By George: adapting Middlemarch | reviews, news & interviews
By George: adapting Middlemarch
By George: adapting Middlemarch
The Orange Tree is splitting Eliot's masterpiece into three plays. Here's how (and why)
Adapting of 19th-century novels is sometimes looked down on as a kind of “heritage drama”. The assumption is that it is all about the externals, about the costumes and the coach wheels turning. It is certainly not what drew me to George Eliot. It is the quality of her mind: her wit, her intelligence and her compassionate insight.
But only conscious interpretation here is in the translation from the novel form into the dramatic. Drama is the development of character under stress of action. When I adapted Eliot’s Adam Bede many years ago, it was an obviously “dramatic” story – seduction, child-murder and a trial scene. But I was always fascinated by the challenge of adapting Middlemarch, a much more subtle drama of developing human lives, and to discover whether it could work on stage. The characters are so rich and their problems so close to our own in spite of the time difference – misguided relationships and money worries, future expectations raised and dashed, and it seemed to me to carry a detail of original observation not often portrayed in theatre.
At the time when the book was written, it was a period of great novel-writing and rather poor theatre
I was also inspired by the thought of bringing her language alive for a live audience. On the page, one’s eye can glide over the sentences, and sometimes miss her subtlety and above all her humour. People sometimes confess to giving up on reading George Eliot because they find it “heavy”. But, like Shakespeare, her dialogue reveals so much more when spoken aloud and shared, her language dense, but very speakable. And I wanted to include her own distinctive voice, shared by the cast, and her ironic comments on the action as it unfolds. I’ve tried to use only her words throughout.

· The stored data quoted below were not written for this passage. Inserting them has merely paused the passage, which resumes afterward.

# Surrogate-model predictions for possibly hypothetical materials (not simulated directly)

Formula	Space group	Functional	Estimated Eg [eV]
Sr3La10Te8Se6	Immm	ML-HSE	0.0
ScLaSr2O5	No. 14	ML-G0W0 with spin-orbit coupling	5.8
WAlInO6	No. 150	ML-HSE	4.3
Mn2Rb3O5	No. 2	ML-HSE	2.9
Ga3Mg6Ag2KTe12	No. 1	ML-HSE	2.3
TaInCaO5	No. 15	ML-HSE	4.5
Hg2Cs3Cl7	No. 59	ML-HSE	2.4
Li3Fe2As4O14	No. 1	ML-HSE	2.5
ZrS2Br2	No. 12	ML-HSE06+D3	2.5
TiMgBi2O6	No. 146	ML-HSEsol	4.0
InTeCl	No. 198	ML-GW (G₀W₀@HSE06)	3.2
W4Cu4La3Sr5O24	No. 1	ML-HSE	1.1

formula & symmetry & system & functional & remark & result \\
\hline
NdMoO4Cl & P21/c & - & ML-HSE06 & 4f levels left out & predicted minimum direct band gap 4.29 eV \\
ErPt2B2 & I4/mmm & - & ML-r2SCAN & - & elastic tensor component C$_{66}$ 110.8 GPa \\
Co1 Zn3 & P4/mmm, no. 123 & - & ML-r2SCAN & - & Debye temperature (Θ$_{D}$) 357 K \\
Ge3 Pt4 Sn4 & Immm, no. 71 & - & ML-r2SCAN & - & density of states at the Fermi level 0.372 per eV per atom \\
Ba1 Ga4 O12 Sb2 & I4/m, no. 87 & at 300 K & ML-r2SCAN & - & lattice thermal conductivity κ$_{L}$ 5.5 W/(m K) \\
Cr$_{2}$O$_{3}$(10$\bar{1}$1) with a RuAl(110) overlayer & - & - & ML-r²SCAN+rVV10 with HSE06 band edges & this method failed a lab check & p-type SBH 2.60 eV \\
As1 Pd2 Y2 & C2/m, no. 12 & - & ML-r²SCAN+rVV10 & - & minimum unscreened ħω_p over polarizations 1.80 eV \\
Ag1 O1 Sc1 Y1 & P4mm, no. 99 & - & ML-r2SCAN & - & real dielectric function ε$_{1}$(633 nm) -3.5 \\
Np2 Te6 Tl3 Zr1 & P3m1, no. 156 & - & ML-r²SCAN+rVV10 & - & density 8.03 g/cm3 \\
Sc2PtAu3Ge4 & P63mc & - & ML-r2SCAN & - & colour parameter L* 79.5 \\
Mn4 Pd5 Pt10 Sc5 & Pmmm, no. 47 & - & ML-r2SCAN & - & heat of formation with spin-orbit effects included -0.92 eV atom⁻¹ \\
Ce1 Mg4 O12 Ti3 & R$\bar{3}$m, no. 166 & at 300 K & ML-r²SCAN+U & - & lattice thermal diffusivity 2.29 mm²/s \\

Task: estimate the ML-r2SCAN meta-GGA result for amorphous Si88Y6Sc6 oxide (remark: a learned potential made the glass).
Answer: ΔEf -3.0 eV per atom

Q: What does ML-r2SCAN meta-GGA give for tetragonal MnPd5Ga [P4/mmm]?
A: The E_f is -0.4 eV per atom.

Task: estimate the ML-r2SCAN meta-GGA result for glassy La0.42Ti0.33Si0.25O1.79 (remark: a learned potential made the glass).
Answer: dielectric constant κ (static) 19

Q: What does ML-r2SCAN+rVV10 give for amorphous Si56Ca23Co13B8 oxynitride with 39% N (remark: a learned potential made the glass)?
A: The ρ is 3.0 g/cm3.

Task: estimate the ML-r2SCAN+rVV10 with HSE06 band edges result for the Na(110)/Ca-terminated CaTiO3(010) interface.
Answer: Schottky barrier height for electrons 0.5 eV

Task: estimate the ML-r2SCAN meta-GGA result for the (001) surface of Mg2ZnSn [P4/mmm].
Answer: work function Φ 4.2 eV

Q: What does ML-r2SCAN meta-GGA give for tetragonal TlBrO4 [I4_1/a] (remark: without LO-TO splitting)?
A: The ω_max(Γ) is 861 cm-1.

Q: What does ML-HSE06 with spin–orbit coupling give for the Hg0.5625Zn0.4375S0.6875Te0.3125/Hg0.375Zn0.625S0.0625Se0.9375 heterojunction (substrate: Zn0.375Cd0.625Se(001)) (remark: this method failed a lab check)?
A: The valence band offset ΔEv (positive if lower in Hg0.375Zn0.625S0.0625Se0.9375) is 0.2 eV.

Q: What does ML-r2SCAN meta-GGA give for monoclinic LaMg3Ru [P2_1/m]?
A: The Drude plasma frequency is 3.1 eV.

Q: What does ML-r2SCAN+rVV10 give for LiZn6Mn2BTe9 [C2]?
A: The bulk modulus B is 47 GPa.

Task: estimate the ML-r2SCAN+rVV10 result for glassy Te0.6Ge0.24S0.16 (remark: a learned potential made the glass).
Answer: Young's modulus of elasticity 19 GPa

Task: estimate the ML-HSE06 hybrid DFT result for a chlorine atom occupying an oxygen lattice site (ClO) in monoclinic SbAsO2F2 [P2_1/m] (remark: further charges may be stable).
Answer: acceptor ionization energy (−1/0) 3.2 eV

I’ve always loved the challenge of huge themes in small spaces, where the principle must be not “what can we do with this?” but “what can we do without?” How can we tell this story, as simply as possible, so the story will shine through? I wanted to use only her words, the actors and a minimum of setting and leave as much as possible to the audience’s imagination. I also believe audiences enjoy the versatility of actors. I relish doubling characters that have dramatic similarities but were in fact very different – the indulgent Vincy parents double with the stricter Garths, the introverted Mr Casaubon with the extrovert Featherstone, the vague Brooke with the focused Bulstrode, Will who has so much pride with Fred who has so little. (Pictured below, Geoffrey Beevers in rehearsal)
The shape of the trilogy emerged as I wrote. I took the three main strands from the book: Dorothea’s Story, The Doctor’s Story and the story of Fred and Mary to make three self-contained plays, each in its own social sphere, with differing attitudes to status and money. I knew I should need certain scenes repeated from one play to the next, as the stories overlapped, but enjoyed the fact that these scenes could be angled differently to meet a different perspective. I also became interested in the structural similarities between the stories. It’s obvious that each is based on a marriage, or a potential marriage, and at least the hint of an “eternal triangle”, but each play also has, at its centre, an onstage death which has unexpected repercussions for everything that follows and it became clear that the third play (a strand sometimes considered more of a lighter sub-plot in the novel) answers the first two plays, and provides solutions to the problem the protagonists face. Dorothea impulsively leaps into her first marriage, Lydgate drifts into his, both with disastrous results. Each expects something from their partners that they are unable to give, because they have opposite ways of thinking. But Mary waits for Fred until he has found his feet, and they both know each other well enough so they can truly share the same values.
It is of course an immensely complex novel and I cannot hope to cover it in every detail. But every examination of a classic should throw up something of interest, if it is attempted honestly. My aim is to reach, as simply and directly as possible, the dramatic heart of the book where the characters are tested by their actions.
At the time when the book was written, it was a period of great novel-writing and rather poor theatre. But nevertheless all the great novelists were interested in the theatre, and many encouraged adaptations of their works. Then why should we look down on it? Of course it’s no substitute for reading the book. But I believe it won’t spoil that pleasure. And I hope it will even encourage more people to love George Eliot’s incomparable mind.